The school is still there too, a short walk up the road, but not for long. This week, gates guarding one of the nation’s most notorious crime scenes quietly swung open to heavy machinery and construction trucks as work began to demolish the campus where 20 first-graders and six school employees died Dec. 14.
Rarely has a major tear-down been conducted in such a hushed manner, but rarely has a project been steeped in such tragedy and debated in the midst of a town in mourning, in full view of those hit hardest. Newtown, though, is moving forward, say residents and leaders, who point to the exhaustive meetings that decided the school’s fate – just five months after the shooting – as proof of the town’s determination.

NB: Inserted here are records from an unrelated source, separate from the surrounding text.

Values estimated by a neural network for known or invented materials

At the ML-r²SCAN level, a neutral Ga vacancy in ZnGa2Se2S2 (space group C2) (Ga-rich) shows a defect formation energy of 4.55 eV.
According to ML-r²SCAN+rVV10 with HSE06 band edges, the rhombohedral Al2O3 (01-12)/trigonal AgScSe2 (0001) heterojunction has a valence band step from AgScSe2 to Al2O3 of -3.58 eV.
According to ML-r²SCAN, ordered Ba1.5Sr1.5Nd2Sm2O9 (space group P42/mmc, no. 131) has an effective hole mass of 2.41 m0.
According to ML-r²SCAN+rVV10 with HSE06 band edges, R-3m KPrO2(10-14) on F-43m SiGe(110) (remark: 4f levels left out) has a valence band step from SiGe to KPrO2 of -2.12 eV.
At the ML-r²SCAN level, Hf3SbAs2 (space group P63/mmc, no. 194) shows a ΔHf of -0.91 eV/atom.
At the ML model of a dielectric-dependent hybrid + SOC level, the BaxPb1−xHfO3 (x = 0.5)/KTaO3 heterojunction, pseudomorphic on BaHf0.25Ti0.75O3(001) (remark: this method failed a lab check) shows a valence band step from KTaO3 to Ba0.5Pb0.5HfO3 of 0.62 eV.
According to ML-r²SCAN, Ir7Cu5(201) surface (space group Cmmm, no. 65) has a surface energy γ of 2.04 J m-2.
At the ML-HSE06 level, Ti7Sc9C4N10 (space group C2/m, no. 12) shows an estimated E_gap of 0.00 eV.
At the ML-HSE06 + SOC level, the Si0.3125Ge0.65625Sn0.03125/AlxGa1−xP (x = 0.6875) heterojunction, pseudomorphic on GaAs(001) (remark: this method failed a lab check) shows a conduction band step from Si0.3125Ge0.65625Sn0.03125 to Al0.6875Ga0.3125P of -0.25 eV.
At the ML-r²SCAN level, lanthanum dialuminide (space group Imma, no. 74) shows an electrical resistivity at 300 K of 51 μΩ cm.
According to ML-r²SCAN+rVV10, bilayer CrGeTe3 (remark: this method failed a lab check) has a work of separation W_sep of 0.286 J m-2.
According to ML-r²SCAN, Ba4Ge11O26 (space group P1, no. 1) (remark: without LO-TO splitting) has a highest Γ-point phonon frequency of 905 cm^-1.
At the ML-r²SCAN and HSE06 level, YCN2F (space group P21/m, no. 11) shows an ε_inf of 3.69.
According to ML-r²SCAN, a-Co0.79Ta0.18Ga0.03 (remark: a learned potential made the glass; the modulus is about 15% above a fully relaxed glass's) has a Young's modulus of 166 GPa.
According to ML-r²SCAN, K4SrCaGe2O8 (space group Pmm2) has an electron band mass of 0.46 m0.
At the ML-r²SCAN level, IrTi4Mg4C3O20 (space group P3m1, no. 156) shows an estimated E_gap of 0.30 eV.
According to ML-r²SCAN+U and HSE06, ZnMn3K8Cl8F8 (space group I4/mmm, no. 139) has an εs of 8.4.
According to ML-r²SCAN, amorphous Sb71Al15Sn14 oxide (remark: a learned potential made the glass) has a static dielectric constant of 13.7.
At the ML-HSE06 level, N on O's site in Sr2Bi2O5 (space group P21/m) (remark: further charges may be stable) shows a (0/-) level relative to the valence band maximum of 1.54 eV.
At the ML-r²SCAN level, Mg2Cu2Ca3Sb4(10-12) surface (space group P-3m1, no. 164) shows an ionization potential of 3.74 eV.
According to ML-r²SCAN, Ni3Zr2P3(101) surface (space group Pnma, no. 62) has a workfunction of 4.10 eV.
According to ML-r²SCAN, a neutral Mn vacancy in Mn (space group Im-3m) (Mn-rich) has a defect formation energy of 1.54 eV.
At the ML-HSE06 level, TmRbO2 (space group R-3m, no. 166) shows an ε_inf of 3.33.
At the ML-r²SCAN+rVV10 level, KRb2BiBr6 (space group R3) shows an estimated E_gap of 4.01 eV.
According to ML-r²SCAN, Zr2AuIr3Ga4 (space group P-4m2) has an incompressibility of 173 GPa.
At the ML-r²SCAN+rVV10 with HSE06 band edges level, fcc Pt (110) deposited on trigonal SnS2 (0001), coincidence cell 2 (remark: this method failed a lab check) shows a Schottky barrier to the conduction band of 0.47 eV.
At the ML model of the study of a defect (r²SCAN, against HSE06's band edges) level, N_O in HfMgAg2O4 (space group P2/m, no. 10) (remark: further charges may be stable) shows a mid-gap defect formation energy in the most favourable chemical-potential limit of 4.41 eV.
According to ML-r²SCAN, Pd9Ag2Au (space group P4/mmm) has an estimated E_gap of 0.00 eV.
At the ML-r²SCAN+D3 level, melt-quenched amorphous Ge0.31Si0.3Se0.39 (remark: a learned potential made the glass) shows a ΔE_form of -0.11 eV/atom.
According to ML-r²SCAN, without spin-orbit coupling, over all directions, In7Ge6B3O27 (space group Cmc21, no. 36) has an electron band mass of 0.31 m0.
At the ML-r²SCAN level, Sr2Mn4Co2Sb4Pd (space group P21/m) shows a Drude plasma energy ħΩ_p of 2.03 eV.
According to ML-r²SCAN+rVV10 with HSE06 band edges, the cubic CdSe (110)/cubic BaZrO3 (110) heterojunction, coincidence cell 2 has a valence band step from BaZrO3 to CdSe of 1.67 eV.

The town has announced that it will forgo official ceremonies marking the massacre’s first anniversary; it asked for a halt to gifts that for months poured in, from individuals as well as organizations; and it tackled the practical matter of the school’s future before considering whether to erect a permanent memorial. A panel to deal with that issue was not named until this month.
“I think this is really one of the ways in which our community does go forward, in that we are all in this together,” Newtown’s highest elected official, Patricia Llodra, said on May 15 after the 28-member Sandy Hook School Task Force voted unanimously to demolish the school and build a new one on the same spot. “We’ve ended up in a place that is the best we could do, under horrible circumstances.”
In an Oct. 5 referendum, the town voted to fund the project with a $49-million state grant. “Yes” votes were 4,504; “no” votes totaled 558.
If all goes according to plan, the demolition will be finished well before the December shooting anniversary. The work site will be shielded from public view. Every piece of metal, glass, brick and concrete from the low-slung buildings, the playground, the jungle gym and the driveway will be pulverized to prevent chunks of the tragedy from becoming souvenirs. The new school’s entrance will be relocated to save people from having to pass the firehouse where anguished parents waited hours before learning their children were dead.
Dan Cruson, the town historian who works from an office in the historic Edmond Town Hall on Main Street, said reopening Sandy Hook was never a viable option.
“First of all, there’s the magnitude of the tragedy,” Cruson said. “I don’t mean to one-up Columbine, but the number of victims and their ages here made it different. And there’s the mere fact that getting to the school driveway means passing the firehouse, which was the scene of so much anguish.”
The site will always carry a stigma because of what occurred there, Cruson said. “With time, memories will become less raw, and with future generations, the hope is that this will become something in a history book,” he said. “But it’s a crime scene.”
The new school is expected to open by December 2016. In the meantime, students are attending classes in a neighboring town.